Posted: Sunday, November 18, 2007 2:04:14 PM

I recently got hired to be an assistant at a very upscale salon and spa.  Before taking the job, I made sure that the salon had a training program/education for their assistants so that they can graduate and become a stylist at the salon.  Well, I also found out that we have to find and bring models in for class and the models or the assistant must pay the salon a service fee for the haircut!! 

So the salon is charging the model for us to learn and practice these haircuts on them.  I always thought that the reason people became assistants, is to learn and be trained by the more seasoned veterans.  So in exchange for education, we agree to be paid minimum wage.  Is is normal for the salon to charge these fees every time we learn a new haircut?  Or is this an unconventional method? 

I would really like to hear your feedback.

Posts: 1174
Platinum Member

Posted: Sunday, November 18, 2007 2:48:15 PM
The challenge nowadays is that companies like Aveda and Bumble & bumble have made an industry out of doing models in a class of a salon. The good thing about this is that your models have a pretty good chance of converting into clients because they PAID for the session, it is my experience 20 years ago it was a very difficult thing to get people to commit to a class because if it is free there must be something wrong with it.

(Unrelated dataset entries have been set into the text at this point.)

Computed values

compound, space group, system, theory, remark, result, expt.
AuGaTe₂, #156, "(11-20)-oriented surface, 4.4 Å thick", LDA, -, γ_surf 0.22 J m-2, -
GeSnSi2O8, Pmmm, -, rigid-ion Morse (force field), -, compression modulus 278 GPa, -
Cu₂GaAlSe₄, #82, "neutral Ga-site vacancy (V(Ga)), 40 atoms per supercell, pure elements as reference", PET-MAD-S 1.6 (machine-learned potential), -, formation enthalpy 2.52 eV, -
beta-Ge₃N₄, #176, -, PBE, doubtful: it includes the strain energy of another functional's geometry, formation energy 0.08 eV atom⁻¹, Ge3N4 (phase not stated): formation enthalpy -65.3 kJ/mol (298 K)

Calculated properties

According to MACE-MPA-0 (machine-learned potential), a neutral vacancy on the tin sublattice (V_Sn) (site 1 of 4) in CaPbSn2 (space group P2/m, monoclinic) (24-atom cell, from the pure elements) has an E_form of 0.7 eV.
At the PBEsol level, LaYSi (space group I4/mmm, tetragonal) (remark: without LO-TO splitting) shows a highest phonon wavenumber at q = 0 (without LO–TO splitting) of 257 cm-1.
According to PBEsol, a neutral vacancy on the nitrogen sublattice (v_N) (site 5 of 8) in Al3V3N8 (space group Pm, monoclinic) (28-atom cell) has an average nearest-neighbor outward relaxation at the defect site of 0.010 Å and a maximum displacement of a host atom from its unrelaxed position of 0.209 Å.
At the MACE-MPA-0 (machine-learned potential) level, Hf3Mo2WC3N3 (space group P31m, trigonal) shows a K_0 of 240 GPa.
According to PW91, a neutral vacancy on the gallium sublattice (V_Ga) in ordered TiGa0.5Al0.5 (space group Pmmm, orthorhombic) (32-atom cell, from the pure elements) (remark: doubtful: it includes the strain energy of another functional's geometry) has an E_form of 2.7 eV.
At the PBE level, a magnesium-on-cadmium substitution (Mg_Cd) in ordered Zn0.75Cd0.25Se (space group P-43m, cubic) (1 in 4) shows a cell parameter a of 5.843 Å, a mean distance between the dopant and its 4 nearest neighbours of 2.573 Å and a ΔV_atom/V_atom of -0.666 %.
According to rev-vdW-DF2, an isolated sheet of ordered Hf0.5Zr0.5SeTe (space group Pm, monoclinic) (2 layers) (remark: doubtful) has a work function of 5.0 eV.
At the PET-OMat-S (machine-learned potential) level, the (110) surface of TiCrN2 (space group P4/mmm) (6.3 Å film) shows an E_surf of 0.9 J/m2.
PBEsol+DMFT at 600 K with a fixed double counting, paramagnetic predicts that Co₃Si [I4/mcm] has a band gap of the paramagnetic state from DMFT of 0.0 eV, a ratio of the DMFT effective mass to the band mass of 1.69, an electronic specific heat coefficient γ per formula unit from dynamical mean-field theory of 24.0 mJ/(mol K²), a highest DMFT-calculated instantaneous local moment along the quantization axis of 1.48 Bohr magnetons and a largest long-lived local moment of the paramagnet along a single axis from dynamical mean-field theory of 0.43 Bohr magnetons. Measurements on Co3Si (phase not stated) find a band gap of 0 eV (metallic, no gap). DFT (r2SCAN) predicts that Ga-III [I4/mmm] (no spin) has a ΔE_f of 0.14 eV atom⁻¹.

Ni substituting for Si at the asymmetric 104° grain boundary (2 -3 5)/(-1 0 -1) in MnP-type NiSi, areal antisite concentration of 3.16 nm⁻², lowest-energy geometry obtained by PBEsol (remark: not checked against measurements; a lower structure may exist) → ⟨E$_{seg}$⟩ per antisite atom (bulk NiSi substitutional reference, negative if bound) -1.62 eV
Si2N2O in Cmc21, O on N's site, charge 0, spin 1/2, about C1 symmetry, nucleus: O with 2 Si at 1.62 Å, 3.48 Å from the atom with the most spin by PBEsol on HSE06 geometries (remark: this charge is never the stable one) → isotropic hyperfine interaction with the oxygen-17 nucleus -7.50 MHz, anisotropic ¹⁷O hyperfine coupling constant b (A∥ = a + 2b) -1.34 MHz, nuclear quadrupole coupling constant of ¹⁷O -5.14 MHz, net spin within the atom's Voronoi cell 0.037 electrons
Simulation summary

Within CCSD(T)//ωB97X-D3(BJ), the gas-phase dissociative electron attachment e⁻ + SiH2(NMe2)2 → SiH(NMe2)2 + H⁻ (remark: not checked against measurements) is found to have a minimum energy thermochemically required for the reaction at 0 K of 3.20 eV.

the gas-phase ion-pair formation e⁻ + WOI → WI⁺ + O⁻ + e⁻ was studied in r2SCAN-D4//ωB97X-D3(BJ) (remark: not checked against measurements), where its minimum energy thermochemically required for the reaction at 0 K equals 13.73 eV.

dissociative electron attachment to gas-phase GeI2 yielding I⁻ and GeI was studied in CCSD(T)//ωB97X-D3(BJ) (remark: not checked against measurements), where its minimum energy thermochemically required for the reaction at 0 K equals -0.35 eV.

Within r2SCAN-D4//ωB97X-D3(BJ), the electron-induced ion-pair dissociation of gaseous BCl2(PH3) into PH3⁺ and BCl2⁻ (remark: not checked against measurements) is found to have a minimum energy thermochemically required for the reaction at 0 K of 9.52 eV.

Within PBE0-D3(BJ)//ωB97X-D3(BJ), ion-pair dissociation of gaseous ScBr into Sc⁺ and Br⁻ by electron impact (remark: not checked against measurements; a ground state's spin is unsure) is found to have a minimum energy thermochemically required for the reaction at 0 K of 7.16 eV.

Within r2SCAN-D4//ωB97X-D3(BJ), dissociative electron attachment to gas-phase CFBr2 yielding F⁻ and CBr2 (remark: not checked against measurements) is found to have a minimum energy thermochemically required for the reaction at 0 K of 1.12 eV.

the gas-phase ion-pair formation e⁻ + TiF3(NMe2) → TiF3⁻ + NMe2⁺ + e⁻ was studied in PBE0-D3(BJ)//ωB97X-D3(BJ) (remark: not checked against measurements; a ground state's spin is unsure; the ion is taken intact, though it has a lower isomer), where its minimum energy thermochemically required for the reaction at 0 K equals 10.87 eV.

the gas-phase dissociative ionization e⁻ + GeMe3(OCH2CF3) → GeMe3⁺ + OCH2CF3 + 2 e⁻ was studied in PBE0-D3(BJ)//ωB97X-D3(BJ) (remark: not checked against measurements), where its minimum energy thermochemically required for the reaction at 0 K equals 10.23 eV.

Computed values

| Compound | Functional | Lattice constant a [Å] |
|---|---|---|
| Heusler Ni2ZnGe | DFT-PBEsol | 5.7246 |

I have a tough time imagining why they would make the student pay, but here goes- They have to pay the stylist/educator to oversee the class and develop the programs necessary for the assistant to develop, most salons don't budget this and it IS quite an investment of hours for someone to commit to. None of the stylists I assisted for were paid for their expertise, but educators can command $100 or more an hour in a professional teaching setting. The money also needs to cover overhead, such as receptionist pay to come in early or leave late while class is in session, and materials like haircolor and class materials.

Honestly, there is no room in today's salon budget to cover this overhead from others salaries, and the color backbar used in a class situation gets very expensive because of mistakes.

There always reasons not to make a larger commitment to your career, ask yourself if this is really a reason to bow out, or commit to the larger picture of how it fits into the grand scheme of your career.

Posts: 1174
Platinum Member

Posted: Sunday, November 18, 2007 2:49:21 PM

Posts: 31

us too
Posted: Tuesday, November 20, 2007 2:28:21 AM
our salon charges a small fee for each model that an apprentice brings in.  as far as I know that's how it's been for years. 

Posts: 4

Posted: Monday, November 26, 2007 12:32:29 AM
most of the time the charge is only for chemical services (color cost etc..) but for hair cuts it could be back bar charge or time being booked out.